Each of these main points is an important part of the discussion of theme.  Quite simply, Hannah is a slave.  Hannah’s unhappiness in her lot in life is apparent as she deals with her mistress who sinks deeper and deeper into insanity.  In regards to the theme of escape, it is interesting that both Hannah and her mistress both desire to escape to the North.  As someone in the bonds of slavery, the pull is even greater for Hannah.  In regards to freedom, Hannah is very interested in the freedom to read (which she is unable to do as a slave); however, when life becomes unbearable, Hannah desires freedom from her actual slave bonds as well.  Even though it is more of a minor theme, mental illness can be discussed through the character of Hannah’s mistress.  Hannah’s mistress is incredibly weak both emotionally and physically.  In fact, she is too weak to make it all the way North.  All of these things lead to the mistress character entering deeper and deeper into insanity.  Finally, we need to discuss the main theme of loyalty here.  As a slave, Hannah is amazingly loyal to her white masters.  Hannah is rarely critical of the worst of them (such as the horrible Mrs. Wheeler) and obeys their every command.  Further, she offers to be a slave (again) to Mrs. Henry, who helps her regain her strength.

▬▬▬

_Instructions for the task_.
Use the text on Hannah and the theme discussion to answer these questions, please.
(a) To which region do both Hannah and her mistress desire to escape?
(b) Which theme is described as more of a minor one?
(c) To whom does Hannah offer to be a slave again?

▬▬▬

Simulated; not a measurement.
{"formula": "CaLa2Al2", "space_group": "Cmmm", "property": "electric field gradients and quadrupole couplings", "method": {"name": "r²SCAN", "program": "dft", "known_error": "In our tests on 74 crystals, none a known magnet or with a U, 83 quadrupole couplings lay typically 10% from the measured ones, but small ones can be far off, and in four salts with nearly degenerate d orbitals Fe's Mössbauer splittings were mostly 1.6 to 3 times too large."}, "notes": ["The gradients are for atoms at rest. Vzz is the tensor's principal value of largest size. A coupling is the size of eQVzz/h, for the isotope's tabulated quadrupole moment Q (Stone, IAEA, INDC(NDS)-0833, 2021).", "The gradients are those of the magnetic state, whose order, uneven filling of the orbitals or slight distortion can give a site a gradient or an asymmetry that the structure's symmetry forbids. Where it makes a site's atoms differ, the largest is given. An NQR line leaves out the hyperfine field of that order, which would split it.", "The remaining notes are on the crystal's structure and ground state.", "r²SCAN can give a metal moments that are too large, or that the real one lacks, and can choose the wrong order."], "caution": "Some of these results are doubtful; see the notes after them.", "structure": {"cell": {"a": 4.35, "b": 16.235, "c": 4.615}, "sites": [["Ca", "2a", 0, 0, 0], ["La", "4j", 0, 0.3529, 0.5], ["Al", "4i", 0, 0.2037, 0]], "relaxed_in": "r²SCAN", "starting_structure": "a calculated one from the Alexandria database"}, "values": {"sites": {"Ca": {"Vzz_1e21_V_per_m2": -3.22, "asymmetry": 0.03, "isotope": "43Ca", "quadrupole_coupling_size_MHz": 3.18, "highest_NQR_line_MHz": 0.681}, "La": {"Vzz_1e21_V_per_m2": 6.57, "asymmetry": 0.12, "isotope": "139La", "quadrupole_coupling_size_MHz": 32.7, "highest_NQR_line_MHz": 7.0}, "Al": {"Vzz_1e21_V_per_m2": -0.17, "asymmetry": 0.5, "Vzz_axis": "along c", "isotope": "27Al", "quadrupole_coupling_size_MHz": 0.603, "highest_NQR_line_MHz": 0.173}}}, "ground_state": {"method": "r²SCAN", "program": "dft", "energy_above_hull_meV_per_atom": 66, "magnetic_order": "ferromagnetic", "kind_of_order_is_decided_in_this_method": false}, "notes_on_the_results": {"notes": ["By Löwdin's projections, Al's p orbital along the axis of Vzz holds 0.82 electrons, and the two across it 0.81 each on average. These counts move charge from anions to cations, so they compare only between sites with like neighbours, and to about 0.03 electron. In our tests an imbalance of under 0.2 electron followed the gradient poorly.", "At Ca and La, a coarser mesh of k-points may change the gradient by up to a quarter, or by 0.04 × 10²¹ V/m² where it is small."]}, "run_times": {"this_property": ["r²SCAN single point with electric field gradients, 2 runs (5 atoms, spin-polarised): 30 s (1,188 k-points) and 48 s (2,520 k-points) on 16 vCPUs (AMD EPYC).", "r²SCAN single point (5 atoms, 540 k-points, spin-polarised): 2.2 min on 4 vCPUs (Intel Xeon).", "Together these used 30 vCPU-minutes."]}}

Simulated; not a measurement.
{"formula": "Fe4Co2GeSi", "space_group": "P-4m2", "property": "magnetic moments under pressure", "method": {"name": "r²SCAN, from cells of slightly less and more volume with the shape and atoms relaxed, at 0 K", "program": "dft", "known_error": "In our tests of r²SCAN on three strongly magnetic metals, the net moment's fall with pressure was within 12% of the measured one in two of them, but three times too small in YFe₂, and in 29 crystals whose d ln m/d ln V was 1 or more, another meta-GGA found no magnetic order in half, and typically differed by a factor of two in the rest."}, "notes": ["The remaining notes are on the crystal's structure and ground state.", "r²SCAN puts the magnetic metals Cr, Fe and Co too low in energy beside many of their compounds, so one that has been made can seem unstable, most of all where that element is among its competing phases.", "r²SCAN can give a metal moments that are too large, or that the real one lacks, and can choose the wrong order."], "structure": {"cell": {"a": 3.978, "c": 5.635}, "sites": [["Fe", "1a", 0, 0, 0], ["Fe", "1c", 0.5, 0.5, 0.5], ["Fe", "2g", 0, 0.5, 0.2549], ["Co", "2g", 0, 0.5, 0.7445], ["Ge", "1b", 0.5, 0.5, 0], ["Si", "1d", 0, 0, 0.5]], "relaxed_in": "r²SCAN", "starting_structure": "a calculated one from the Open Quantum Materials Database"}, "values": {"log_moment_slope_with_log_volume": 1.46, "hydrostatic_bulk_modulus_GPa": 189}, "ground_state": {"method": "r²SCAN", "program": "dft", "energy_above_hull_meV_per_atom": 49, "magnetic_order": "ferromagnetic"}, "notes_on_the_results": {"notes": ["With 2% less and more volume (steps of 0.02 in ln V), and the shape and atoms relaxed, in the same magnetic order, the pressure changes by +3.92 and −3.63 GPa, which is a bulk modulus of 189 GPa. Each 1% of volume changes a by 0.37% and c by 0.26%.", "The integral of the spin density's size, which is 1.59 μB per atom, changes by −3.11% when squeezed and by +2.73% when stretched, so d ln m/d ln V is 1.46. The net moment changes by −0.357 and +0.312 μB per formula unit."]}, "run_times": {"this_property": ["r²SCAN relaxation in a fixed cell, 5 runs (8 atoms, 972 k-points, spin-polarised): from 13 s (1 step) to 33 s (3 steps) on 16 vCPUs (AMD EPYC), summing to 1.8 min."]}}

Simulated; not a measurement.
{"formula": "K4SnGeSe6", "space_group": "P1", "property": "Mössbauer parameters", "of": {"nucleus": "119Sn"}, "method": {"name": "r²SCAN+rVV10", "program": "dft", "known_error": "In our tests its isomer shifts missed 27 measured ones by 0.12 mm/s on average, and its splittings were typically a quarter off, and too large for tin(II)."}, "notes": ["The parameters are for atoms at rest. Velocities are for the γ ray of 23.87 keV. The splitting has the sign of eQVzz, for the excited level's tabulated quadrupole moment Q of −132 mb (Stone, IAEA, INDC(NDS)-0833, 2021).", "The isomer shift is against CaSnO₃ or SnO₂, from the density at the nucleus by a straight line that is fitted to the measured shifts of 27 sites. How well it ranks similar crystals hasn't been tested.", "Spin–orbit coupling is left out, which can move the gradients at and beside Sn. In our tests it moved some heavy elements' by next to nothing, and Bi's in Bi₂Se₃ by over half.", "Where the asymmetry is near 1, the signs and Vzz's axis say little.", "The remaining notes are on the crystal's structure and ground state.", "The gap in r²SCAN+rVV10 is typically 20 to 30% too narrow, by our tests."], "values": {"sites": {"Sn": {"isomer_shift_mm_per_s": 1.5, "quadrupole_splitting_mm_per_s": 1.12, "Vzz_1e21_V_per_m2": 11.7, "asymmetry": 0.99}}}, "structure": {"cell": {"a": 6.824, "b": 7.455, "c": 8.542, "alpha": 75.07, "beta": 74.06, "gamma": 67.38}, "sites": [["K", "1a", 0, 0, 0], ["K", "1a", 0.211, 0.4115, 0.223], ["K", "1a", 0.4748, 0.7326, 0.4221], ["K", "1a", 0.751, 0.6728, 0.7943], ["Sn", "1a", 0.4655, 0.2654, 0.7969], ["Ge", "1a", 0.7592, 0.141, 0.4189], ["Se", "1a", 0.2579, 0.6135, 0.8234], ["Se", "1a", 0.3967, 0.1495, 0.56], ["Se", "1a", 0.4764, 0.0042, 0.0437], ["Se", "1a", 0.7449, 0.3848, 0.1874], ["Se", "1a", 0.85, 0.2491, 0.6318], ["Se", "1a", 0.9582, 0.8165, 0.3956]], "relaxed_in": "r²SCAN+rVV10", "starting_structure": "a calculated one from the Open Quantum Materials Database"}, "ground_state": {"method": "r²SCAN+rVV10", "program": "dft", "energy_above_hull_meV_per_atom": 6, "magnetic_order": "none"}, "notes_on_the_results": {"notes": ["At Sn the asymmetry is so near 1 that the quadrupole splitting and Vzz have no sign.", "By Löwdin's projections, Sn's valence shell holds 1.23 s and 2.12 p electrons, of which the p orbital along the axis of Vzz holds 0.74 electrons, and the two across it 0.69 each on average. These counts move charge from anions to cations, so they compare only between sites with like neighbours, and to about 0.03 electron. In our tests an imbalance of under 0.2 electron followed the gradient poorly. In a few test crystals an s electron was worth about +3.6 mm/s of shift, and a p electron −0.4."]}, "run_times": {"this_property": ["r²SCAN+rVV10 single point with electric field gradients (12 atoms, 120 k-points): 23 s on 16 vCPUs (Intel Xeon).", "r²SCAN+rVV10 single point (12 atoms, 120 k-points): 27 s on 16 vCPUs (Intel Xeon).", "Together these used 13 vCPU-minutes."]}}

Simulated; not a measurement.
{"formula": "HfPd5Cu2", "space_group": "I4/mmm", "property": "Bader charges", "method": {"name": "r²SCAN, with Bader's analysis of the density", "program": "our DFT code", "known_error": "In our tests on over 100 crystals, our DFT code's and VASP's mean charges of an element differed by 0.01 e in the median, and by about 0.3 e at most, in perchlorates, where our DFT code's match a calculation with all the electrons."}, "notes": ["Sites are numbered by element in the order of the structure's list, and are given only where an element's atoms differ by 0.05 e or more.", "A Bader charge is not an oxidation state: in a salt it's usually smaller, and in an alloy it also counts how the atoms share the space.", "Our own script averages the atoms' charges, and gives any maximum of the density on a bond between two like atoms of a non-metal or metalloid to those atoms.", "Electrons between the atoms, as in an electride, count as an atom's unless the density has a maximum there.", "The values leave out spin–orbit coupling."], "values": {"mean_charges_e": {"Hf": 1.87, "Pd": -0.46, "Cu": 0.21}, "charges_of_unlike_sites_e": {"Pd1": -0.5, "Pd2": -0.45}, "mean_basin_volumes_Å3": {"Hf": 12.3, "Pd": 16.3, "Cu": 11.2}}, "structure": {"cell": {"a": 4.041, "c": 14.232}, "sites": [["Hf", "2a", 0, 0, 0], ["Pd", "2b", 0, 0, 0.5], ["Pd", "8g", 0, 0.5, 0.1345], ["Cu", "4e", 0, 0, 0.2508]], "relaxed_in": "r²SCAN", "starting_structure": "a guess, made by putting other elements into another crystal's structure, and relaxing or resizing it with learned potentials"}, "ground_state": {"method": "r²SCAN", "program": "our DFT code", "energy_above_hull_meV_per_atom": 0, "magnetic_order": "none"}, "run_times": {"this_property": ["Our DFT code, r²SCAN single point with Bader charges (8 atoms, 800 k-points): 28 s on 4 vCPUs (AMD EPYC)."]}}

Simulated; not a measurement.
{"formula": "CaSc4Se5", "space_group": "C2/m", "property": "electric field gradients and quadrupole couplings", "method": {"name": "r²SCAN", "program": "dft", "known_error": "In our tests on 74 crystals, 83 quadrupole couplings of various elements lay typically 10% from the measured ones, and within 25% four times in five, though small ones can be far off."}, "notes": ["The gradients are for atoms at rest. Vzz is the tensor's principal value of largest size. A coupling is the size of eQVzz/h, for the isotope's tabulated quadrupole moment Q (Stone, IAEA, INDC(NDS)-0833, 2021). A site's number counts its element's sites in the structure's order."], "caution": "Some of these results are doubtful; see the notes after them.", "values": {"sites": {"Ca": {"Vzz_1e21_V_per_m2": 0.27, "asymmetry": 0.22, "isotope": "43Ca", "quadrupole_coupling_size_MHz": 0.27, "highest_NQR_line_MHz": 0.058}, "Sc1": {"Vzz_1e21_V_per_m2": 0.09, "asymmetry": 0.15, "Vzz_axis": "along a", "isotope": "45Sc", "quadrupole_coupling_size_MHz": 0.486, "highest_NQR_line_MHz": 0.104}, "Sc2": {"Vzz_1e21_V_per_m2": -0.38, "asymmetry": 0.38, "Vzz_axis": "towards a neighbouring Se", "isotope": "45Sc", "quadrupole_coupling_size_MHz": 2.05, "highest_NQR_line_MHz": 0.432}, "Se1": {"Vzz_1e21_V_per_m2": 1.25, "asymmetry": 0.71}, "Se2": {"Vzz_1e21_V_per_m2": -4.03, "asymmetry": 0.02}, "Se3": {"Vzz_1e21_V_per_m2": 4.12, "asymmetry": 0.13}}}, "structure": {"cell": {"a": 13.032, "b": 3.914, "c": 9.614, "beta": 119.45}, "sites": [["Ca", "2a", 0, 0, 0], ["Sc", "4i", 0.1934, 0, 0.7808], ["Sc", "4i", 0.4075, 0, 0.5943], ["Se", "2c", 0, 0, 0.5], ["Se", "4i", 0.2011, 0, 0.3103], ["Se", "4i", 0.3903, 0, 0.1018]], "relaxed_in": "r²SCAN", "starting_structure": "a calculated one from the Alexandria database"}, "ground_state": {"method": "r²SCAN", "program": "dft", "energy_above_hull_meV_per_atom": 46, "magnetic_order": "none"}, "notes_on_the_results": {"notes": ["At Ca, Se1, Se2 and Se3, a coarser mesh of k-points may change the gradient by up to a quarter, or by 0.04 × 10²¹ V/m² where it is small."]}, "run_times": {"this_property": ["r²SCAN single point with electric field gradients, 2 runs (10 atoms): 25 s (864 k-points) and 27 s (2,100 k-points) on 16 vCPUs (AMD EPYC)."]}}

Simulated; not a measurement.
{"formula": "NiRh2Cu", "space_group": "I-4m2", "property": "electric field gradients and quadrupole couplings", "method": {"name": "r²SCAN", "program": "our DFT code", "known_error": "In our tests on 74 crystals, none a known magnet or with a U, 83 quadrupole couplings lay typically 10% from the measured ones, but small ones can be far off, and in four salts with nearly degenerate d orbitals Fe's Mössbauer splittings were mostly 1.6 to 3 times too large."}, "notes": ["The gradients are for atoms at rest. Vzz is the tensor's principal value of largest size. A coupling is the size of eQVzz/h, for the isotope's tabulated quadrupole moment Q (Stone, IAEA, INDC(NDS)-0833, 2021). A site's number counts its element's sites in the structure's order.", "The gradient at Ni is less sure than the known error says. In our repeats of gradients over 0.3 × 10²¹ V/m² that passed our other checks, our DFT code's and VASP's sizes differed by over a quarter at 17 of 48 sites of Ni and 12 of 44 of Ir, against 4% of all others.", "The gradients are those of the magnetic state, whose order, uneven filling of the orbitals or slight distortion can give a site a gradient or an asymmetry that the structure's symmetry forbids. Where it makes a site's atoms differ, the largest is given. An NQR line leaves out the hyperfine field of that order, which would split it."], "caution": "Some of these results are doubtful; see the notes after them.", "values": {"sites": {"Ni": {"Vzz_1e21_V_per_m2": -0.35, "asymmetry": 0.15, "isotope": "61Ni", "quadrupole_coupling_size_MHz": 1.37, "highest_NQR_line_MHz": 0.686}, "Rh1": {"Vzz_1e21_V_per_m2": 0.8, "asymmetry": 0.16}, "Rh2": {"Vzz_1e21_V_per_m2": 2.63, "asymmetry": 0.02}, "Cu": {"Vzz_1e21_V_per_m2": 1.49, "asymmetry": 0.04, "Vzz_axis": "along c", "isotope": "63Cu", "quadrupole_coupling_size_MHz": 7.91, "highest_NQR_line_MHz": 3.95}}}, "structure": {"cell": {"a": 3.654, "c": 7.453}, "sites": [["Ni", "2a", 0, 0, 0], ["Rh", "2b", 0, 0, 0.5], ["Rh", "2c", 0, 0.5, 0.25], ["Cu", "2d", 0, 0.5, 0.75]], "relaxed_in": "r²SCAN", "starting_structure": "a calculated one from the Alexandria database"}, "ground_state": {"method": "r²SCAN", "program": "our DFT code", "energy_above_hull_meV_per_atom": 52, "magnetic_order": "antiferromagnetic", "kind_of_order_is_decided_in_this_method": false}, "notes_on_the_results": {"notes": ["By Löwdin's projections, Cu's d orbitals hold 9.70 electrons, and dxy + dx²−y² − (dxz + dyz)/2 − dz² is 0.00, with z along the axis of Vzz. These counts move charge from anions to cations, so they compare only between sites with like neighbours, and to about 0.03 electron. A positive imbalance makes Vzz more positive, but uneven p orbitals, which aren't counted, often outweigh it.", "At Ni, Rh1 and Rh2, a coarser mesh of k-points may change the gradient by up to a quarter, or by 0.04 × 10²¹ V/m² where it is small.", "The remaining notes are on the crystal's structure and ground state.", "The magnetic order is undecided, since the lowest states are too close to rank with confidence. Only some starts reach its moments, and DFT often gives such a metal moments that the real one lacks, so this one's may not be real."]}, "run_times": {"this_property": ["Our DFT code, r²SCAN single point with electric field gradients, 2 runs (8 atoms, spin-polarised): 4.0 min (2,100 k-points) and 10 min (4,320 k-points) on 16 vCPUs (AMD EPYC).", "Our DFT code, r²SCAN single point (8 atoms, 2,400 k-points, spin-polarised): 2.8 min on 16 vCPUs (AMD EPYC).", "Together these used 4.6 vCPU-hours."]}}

▬▬▬

_Reply_.
(a) The North
(b) Mental illness
(c) Mrs. Henry